From: Simon Sapin <simon.sapin@exyr.org>
Date: Fri, 26 Jul 2013 18:21:38 +0100
Message-ID: <51F2B022.80509@exyr.org>
To: www-style@w3.org
Le 26/07/2013 17:56, Tab Atkins Jr. a écrit :
> On Fri, Feb 1, 2013 at 5:56 AM, Simon Sapin <simon.sapin@kozea.fr> wrote:
>> The snap keyword for image-resolution is defined as:
>>
>>> If the "snap" keyword is provided, the computed ‘<resolution>’ (if
>>> any) is the specified resolution rounded to the nearest value that
>>> would map one image pixel to an integer number of device pixels. If
>>> the resolution is taken from the image, then the used intrinsic
>>> resolution is the image's native resolution similarly adjusted.
>>
>> <resolution> values of image-resolution count image pixels per CSS pixels.
>> snap is about image pixel per device pixels. CSS transforms can change the
>> ratio between CSS pixels and device pixels[1].
>>
>> Therefore, should `snap` be affected by transforms?
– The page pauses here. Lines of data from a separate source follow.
According to optB86b-vdW, monoclinic Tm(OH)3 in Cc, #9 has a volume of 9.3 Å³ per atom.
According to r²SCAN, Rb2KAlF6 in Fm-3m has a volume of 16.2 Å³ per atom.
At the r2SCAN+rVV10 level, monoclinic ThI3F in C2/m, #12 shows a volume of 32.6 Å³ per atom.
According to r2SCAN+rVV10, orthorhombic WN2 in Pmmn, #59 has a volume of 12.3 Å³ per atom. Experiment gives WN2 (R-3m) a volume of 13.18 Å³/atom (diffraction).
At the GGA-PBE level, rhombohedral Zr2Fe3Si in R-3m, #166 shows a volume of 14.4 Å³ per atom.
At the r²SCAN level, tetragonal SmAu4Sn2 in I4/mmm, #139 shows a volume of 21.6 Å³ per atom.
At the r²SCAN level, tetragonal CsRbTe2 in P4/mmm, #123 shows a volume of 43.7 Å³ per atom.
At the r2SCAN+rVV10 level, tetragonal KH4BO4 in I-4, #82 shows a volume of 9.9 Å³ per atom.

Calculations on LaPdPb (P63mc) with rev-vdW-DF2 yield a volume of 26 Å³ per atom.
Calculations on CuGa2AsS2 (I-4m2) (uniaxially strained by -1% along [100]) with PBEsol yield a volume of 20 Å³ per atom.
Calculations on CaLiAuAl (Cmc21) with PBEsol yield a resistivity at 300 K of 25 μΩ cm.
With vdW-DF-cx, we obtain for Ta2Au (Fmmm) a density of states within about 0.4 eV of the Fermi level of 0.656 states/eV per atom.
With rVV10, we obtain for alpha-GeSe (uniaxially strained by +0.5% along [010]) a lowest optical phonon at the zone centre (negative if imaginary) of 22.67 cm⁻¹.
With HSE06, we obtain for B3GaP4 (P3m1) (remark: doubtful) a theoretical smallest direct gap of 1.564 eV.
Calculations on KBTiO4 (I-4) with DD-r²SCANH yield a theoretical smallest direct gap of 7.597 eV.
Calculations on PdSeO4 (C2/c) with optB86b-vdW yield a theoretical band gap of 1.3 eV.
With PBEsol, we obtain for MoRh2Cu (I4/mmm) (remark: doubtful: it relaxed to a cell whose proportions differ from the given one's by over 8%) a volume of 13 Å³ per atom.
Calculations on tetragonal SrTiO3 (uniaxially strained by +1% along [100]) with LDA yield a theoretical band gap of 1.8 eV. Measurements on unstrained SrTiO3 (I4/mcm) find a band gap of 3.2 eV (single crystal, 4.2 K, spectroscopic ellipsometry).
With r2SCAN, we obtain for RbNaCdTe2 (I-4m2) a density of 4.502 g/cm³, a mean distance to the nearest neighbour of 3.162 Å, a lattice constant a of 4.752 Å, a lattice constant c of 15.55 Å and a mean distance from the Te site to its 4 nearest neighbours of 2.958 Å.
With AK13, we obtain for ordered Mg0.5Zn0.5S0.5Se0.5 (Pmm2) a theoretical band gap of 3.8 eV.
With PBEsol, we obtain for Rb2NaTiOF5 (I4mm) an elastic constant C44 of 26.09 GPa, a highest zone-centre vibration of the computed cell of 862.1 cm⁻¹, a Poisson's ratio (Hill average) of 0.255, a longitudinal speed of sound in a polycrystal of 4.453 km/s, a transverse speed of sound in a polycrystal of 2.554 km/s and an elastic Debye temperature of 341.2 K.
Calculations on SrCuSF (P4/nmm) with LDA yield a theoretical smallest direct gap of 1.744 eV. Measurements on it find a band gap of 3.1 eV.
With PET-OMat-S (machine-learned potential), we obtain for δ-AuSn (P63/mmc) (+1.2% biaxial strain in the (0001) plane) (remark: without LO-TO splitting) a top optical phonon of 160 cm⁻¹.
Calculations on Co4PtAl5 (P4/mmm) ([110], [001] shear strain component = +1.12%) with HSE06 (remark: without LO-TO splitting) yield a top optical phonon of 443 cm⁻¹.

Na2NiZnO4 (P2/m)
functional: HSE06
E_f: -1.24 eV atom⁻¹

WTa (Fd-3m), on the lattice of WMo
functional: HSE03
density of states within about 0.2 eV of the Fermi energy: 0.616 states/eV per atom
Computed values

DFT-PBEsol gives MgZn4S4Se in R3m an enthalpy of formation of -0.89 eV atom⁻¹.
Simulation summary

We ran DFT (PBEsol) on InBPAs [Pmm2] and found that its computed E_gap is 0.00 eV.

When ordered HgSe0.2Te0.8 [I-4] is calculated with PET-OMat-S+D3(BJ) (machine-learned potential), the Voigt–Reuss–Hill shear modulus is 13.30 GPa, the E_VRH is 35.87 GPa, the C11 is 53.60 GPa, the C12 is 29.72 GPa, the C13 is 34.87 GPa and the C33 is 49.96 GPa.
cubic Cu3Au(100)/trigonal HfS2(0001) interface by r²SCAN+rVV10 -> shortest film–substrate distance 2.25 Å, interface dipole -0.61 eV
cubic SrMg(110)/cubic InAs(110) interface by r²SCAN+rVV10 -> shortest film–substrate distance 2.79 Å, interface dipole -1.55 eV
rhombohedral Ni3S2(10-11)/orthorhombic BiInO3(110) interface by r²SCAN+rVV10 -> shortest film–substrate distance 1.94 Å, interface dipole 1.05 eV
orthorhombic CuSe2(010)/monoclinic HgCdO2(010) interface by r²SCAN+rVV10 -> shortest film–substrate distance 2.10 Å, interface dipole 0.38 eV
cubic ThRh3(110)/monoclinic HgCdO2(11-1) interface by r²SCAN+rVV10 -> shortest film–substrate distance 2.11 Å, interface dipole -0.97 eV
Pbcn Mo2C(010) on Fddd RuAl2(001) by r²SCAN+rVV10 -> shortest film–substrate distance 2.06 Å, interface dipole -0.06 eV
cubic TbAs(100)/rhombohedral Ba3As2O8(0001) interface by r²SCAN+rVV10 -> shortest film–substrate distance 2.28 Å, interface dipole 2.61 eV
tetragonal NbIr(100)/cubic Mg2Ge(111) interface by r²SCAN+rVV10 -> shortest film–substrate distance 2.52 Å, interface dipole 1.61 eV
Calculated properties

With optB86b-vdW, we obtain for monoclinic Li2SnSe3 (space group Cc) a magnetization M of 0.00 μB/atom. Calculations on Nb2VS4 (space group Cc) with r²SCAN+rVV10 yield a magnetization M of 0.00 μB/atom. With r²SCAN+rVV10, we obtain for monoclinic NaLiZr2S5 (space group C2/m) a magnetization M of 0.00 μB/atom. With r²SCAN+D3, we obtain for tetragonal Zr2CuH2 (space group I4/mmm) a magnetization M of 0.00 μB/atom.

Simulation summary

Compound	Space group	Method	Result
Ca4 O5 S3 Sn2	Pm	HSE06	mean O NN distance 2.114 Å; mean S NN distance 2.532 Å
Ba4 Mo2 O3 S5	C2/m	r²SCAN	mean O NN distance 2.055 Å; mean S NN distance 2.532 Å
SrSO2	Aea2	r²SCAN	mean O NN distance 1.604 Å
Cs4 Ir1 O4	C2/m	GGA-PBEsol	mean O NN distance 1.914 Å
Li3 O1 P1 S3	Cm	GGA-PBEsol	mean O NN distance 1.576 Å; mean S NN distance 2.043 Å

Calculated properties

MnPt in P4/mmm, (101) surface | BEEF-vdW, on RPBE's structures | adsorption energy of O by BEEF-vdW: -0.18 eV | adsorption energy of N by BEEF-vdW: 0.49 eV | adsorption energy of N less that of O by BEEF-vdW: 0.67 eV
InS₄Sn₂ in Cmmm, orthorhombic | a learned potential, on slabs that it relaxed and DFT didn't | mean surface energy of the equilibrium shape, from slabs that a learned potential relaxed and DFT didn't: 0.30 J/m² | share of the equilibrium shape on its main form of face, from slabs that a learned potential relaxed and DFT didn't: 46 % | flatness of the equilibrium shape, from slabs that a learned potential relaxed and DFT didn't: 1.362 | elongation of the equilibrium shape, from slabs that a learned potential relaxed and DFT didn't: 1.31 | sphericity of the equilibrium shape, from slabs that a learned potential relaxed and DFT didn't: 0.88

DFT results

According to HSE06, CrTi3CN (Amm2) (using the Ti3MoCN cell parameters) has a computed band gap of 0.00 eV.

At the r2SCAN+rVV10 level, NbHfPb2O6 (I4mm) shows a computed band gap of 0.00 eV.

According to HSE06, AgCaSe2 (P4/mmm) has a computed band gap of 0.00 eV.

At the optB86b-vdW level, C2N4O4Te3 (C2/c) (+3% strain applied along the [100] axis) shows a computed band gap of 0.70 eV.

At the PBEsol level, Ru6Co (R-3m) (at 1.5 GPa) shows a computed band gap of 0.00 eV.

According to HSE06, ZrS (P4/nmm) (+2% [100] uniaxial strain, lateral dimensions fixed) has a computed band gap of 0.00 eV. Experiment gives unstrained ZrS (NaCl type, Fm-3m) a band gap of 0 eV (a metal, no gap).

According to DD-PBE0, Pb4Ga4GeS12 (P-421c) (+2.4% biaxial strain in the (001) plane) has a computed band gap of 3.31 eV. Measurements on unstrained Pb4Ga4GeS12 (tetragonal, P-421c) find a band gap of 2.35 eV (approximate).

According to PBEsol, TaHfSeTe3 (Pm) has a computed band gap of 0.00 eV.

According to HSE06, ZrSeTe (P3m1) (biaxial ε∥ = -1.2%, (0001) plane) has a computed band gap of 0.00 eV.

According to RS-DDH+SOC, Pb4SSe2Te (Imma) (Imma configuration, 46% heteroatomic pairs) (remark: doubtful: the k-mesh, or the interpolation on it, may be too coarse) has a computed band gap of 0.25 eV.

According to evGW0@r2SCAN, chalcopyrite ZnSiAs2 (I-42d) (-1.2% biaxial strain in the (110) plane) has a computed band gap of 1.64 eV. When unstrained ZnSiAs2 (I-42d) is measured, the band gap is 1.7 eV.

At the r2SCAN+rVV10 level, AuMo2Se4 (Fd-3m) (using the Cr2AuSe4 cell parameters) shows a computed band gap of 0.00 eV.

According to HSE06, FePO4 (I41/a) (at 6 GPa) has a computed band gap of 3.27 eV.

At the HSE06 level, TiBi2CaO6 (P-6m2) (remark: doubtful: two programs disagree under PBEsol) shows a computed band gap of 1.43 eV.

At the PBEsol level, Al5Ti4Rh (P4/mmm) shows a computed band gap of 0.00 eV.

At the r2SCAN+rVV10 level, Ga2In2N2AsSb (C2) shows a computed band gap of 0.00 eV.

At the RS-DDH level, CdZnTe2 (P-4m2) (-1.5% strain applied along the [110] axis) shows a computed band gap of 1.53 eV.

At the HSE06 level, Ir2Cu2Al3 (I4mm) shows a computed band gap of 0.00 eV.

At the SCAN level, Sn2HgSe3 (I4/mmm) shows a computed band gap of 0.00 eV.

According to vdW-DF2, AlIn4P3SbAs (Cc) (P1 configuration, 100% heteroatomic pairs) has a computed band gap of 0.21 eV.

According to DD-RSH-CAM, TiZnN2 (I-42d) has a computed band gap of 3.08 eV.

At the revM06 level, Hg3Mg2Se5 (I-4m2) shows a computed band gap of 2.55 eV.

According to r²SCAN, NbV4Ti (F-43m) has a computed band gap of 0.00 eV.

According to HSE06, ZrGeO4 (P4/nbm) has a computed band gap of 5.39 eV.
DFT results

* Zr$_{2}$Fe$_{3}$Ni$_{4}$ (No. 12): r²SCAN mean formation energy of a set of vacancies 1.82 eV
* Sc$_{2}$CoGe$_{2}$ (No. 12): r²SCAN mean formation energy of a set of vacancies 1.76 eV
* Cu$_{5}$Al$_{3}$ (No. 65): r²SCAN mean formation energy of a set of vacancies 0.40 eV
* Fe$_{2}$Be (No. 139): r²SCAN mean formation energy of a set of vacancies 1.50 eV
* Ni$_{4}$Pt (No. 74): r²SCAN mean formation energy of a set of vacancies 0.97 eV
* MnCoGa$_{2}$ (No. 123): r²SCAN mean formation energy of a set of vacancies 0.45 eV
* CaPtSn (No. 62): r²SCAN mean formation energy of a set of vacancies 1.51 eV
* MgAg$_{6}$Al$_{3}$ (No. 11): r²SCAN mean formation energy of a set of vacancies 0.34 eV
* V-phase Sc$_{2}$AlSi$_{2}$: r²SCAN mean formation energy of a set of vacancies 1.45 eV
* PdCu$_{7}$ (No. 225): r²SCAN mean formation energy of a set of vacancies 1.22 eV
* orthorhombic TbNi2In (Pmma): r²SCAN mean formation energy of a set of vacancies 1.24 eV
* RuIr$_{2}$ (No. 164): r²SCAN mean formation energy of a set of vacancies 2.23 eV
Simulation summary

* Co2AsTe2, ultrathin sheet, bilayer, 180° twist, Te on top of Co: PBEsol+DMFT maximum PM-phase persistent d-shell moment 0.093 μ_B, max. d-shell μ_inst 1.349 μ_B, mass enhancement factor 1.264
* Ag3Pt (Pm-3m): DFT (PBEsol) formation enthalpy 0.01 eV per atom
* SrCaMgH6 (P3m1), 1 + 1 superlattice: DFT (r2SCAN) effective mass of electrons 0.47 mₑ
* SnTiSe2S2 (P2/m, No. 10), 2:2 superlattice: rev-vdW-DF2 DOS near EF (about ±0.4 eV) 0.316 states/eV per atom
* TiTa (Pm-3m, No. 221), 1:1 superlattice: DFT (r2SCAN) volume 17.4 Å^3/atom
* InZrHfMg (Pmmm, No. 47), 2:2 superlattice: MVS DOS near EF (about ±0.4 eV) 0.771 states/eV per atom
* CdPb2Se3 (Immm, No. 71): hybrid DFT (HSE06) formation enthalpy -0.60 eV per atom
* Au5Ti (Cmmm, No. 65): MS0 DOS near EF (about ±0.4 eV) 0.517 states/eV per atom, spin polarization near the Fermi level 21.17 %, largest single-site spin moment (m_max) 0.754 μ_B
* PdPtFe2Si2 (P4mm, No. 99): MS0 volume 12.9 Å^3/atom
* V5Ta (P-3m1, No. 164): AM05 DOS near EF (about ±0.4 eV) 1.580 states/eV per atom
* Ti3Zr3CN2 (P31m, No. 157), 1:1 superlattice: MACE-MPA-0 (machine-learned potential) volume 14.6 Å^3/atom
* InSn (P4/nmm), 4 + 4 superlattice: HSE12s DOS near EF (about ±0.4 eV) 0.460 states/eV per atom
* ZnAuCa (Pnma, No. 62): r²SCAN+SOC DOS near EF (about ±0.4 eV) 0.494 states/eV per atom
* AuAgTi2 (Pmm2, No. 25), 1:1 superlattice: EAM (force field) volume 17.8 Å^3/atom
* Ni3Mo (Pm-3m, No. 221): DFT (PBEsol) volume 11.6 Å^3/atom; vs experiment: Ni3Mo (Pmmn): volume = 11.90 Å³/atom (diffraction)
* Zr4CuP (P4/mcc): MS-B86bl (remark: doubtful: it includes the strain energy of another functional's geometry) formation enthalpy -0.60 eV per atom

Compound, System, Functional, Remark, Result
amorphous InGaZnO4 (cooled at 3 K/ps), "Ga atom (neighbours O at 1.83, 1.90, 1.95 and 2.05 Å; H at 1.70 Å; nearest metal Zn at 2.90 Å; 1.7 Å from the defect) at interstitial H (charge -1; as H on metal; nearest metals Ga at 1.7 Å, Zn at 1.9 Å, Ga at 2.4 Å, Ga at 2.6 Å and Ga at 3.2 Å)", LAK on r²SCAN geometries, such values missed their lab check; a learned potential made the glass; usually not the lowest form at this charge, NQCC C_Q for Ga-71 10.4 MHz; asymmetry η_Q of the quadrupole coupling tensor 0.68
"SiO2(101) (α-cristobalite, 4.9 single silanols/nm²)", "band of the Si-O stretch of OH bonded to Si (mixed with the bend of OH bonded to Si; motion of the slab's own bonds; 3 modes per cell) at the reacting site before the step O-H* + SiMe2(NMe2)2 → O-SiMe2(NMe2)* + HNMe2, slab model with a cell area of 1.6 nm²", PBEsol, not checked against measurements, I_IR per cell (E ⊥ surface) 270 km/mol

If this is done at
>> computed value time, do implementations need to have accumulated
>> transformation matrices that early?
>>
>>
>> [1] Although I’m not sure that ratio still makes sense if the transformation
>> has any skew component, a rotation component that is not a multiple of 90°
>> around the Z axis, or a scale component that does not preserve aspect
>> ratios.
>
> I don't think it should.  For one, this would mean that the intrinsic
> size of an image changes as you transform it, which is clearly not a
> good result.
>
> For two, as you note, only a limited set of transforms can reasonably
> affect this - what happens if you're just using "scale(x)", and then
> change to "scale(x) skew(y)" on hover?  Ignore the entire transform
> effect?  Filter the transform for things we can affect?  What if the
> skew() is instead before the scale()?

Agreed for transforms.

Your first point also applies to user zoom, especially with mobile-style 
panning zoom. What does "snap" mean in this context?


> Plus, for the purpose of drawing into a <canvas>, we're choosing to
> report the native screen resolution * zoom level, but aren't paying
> attention to transforms.  This should work similarly.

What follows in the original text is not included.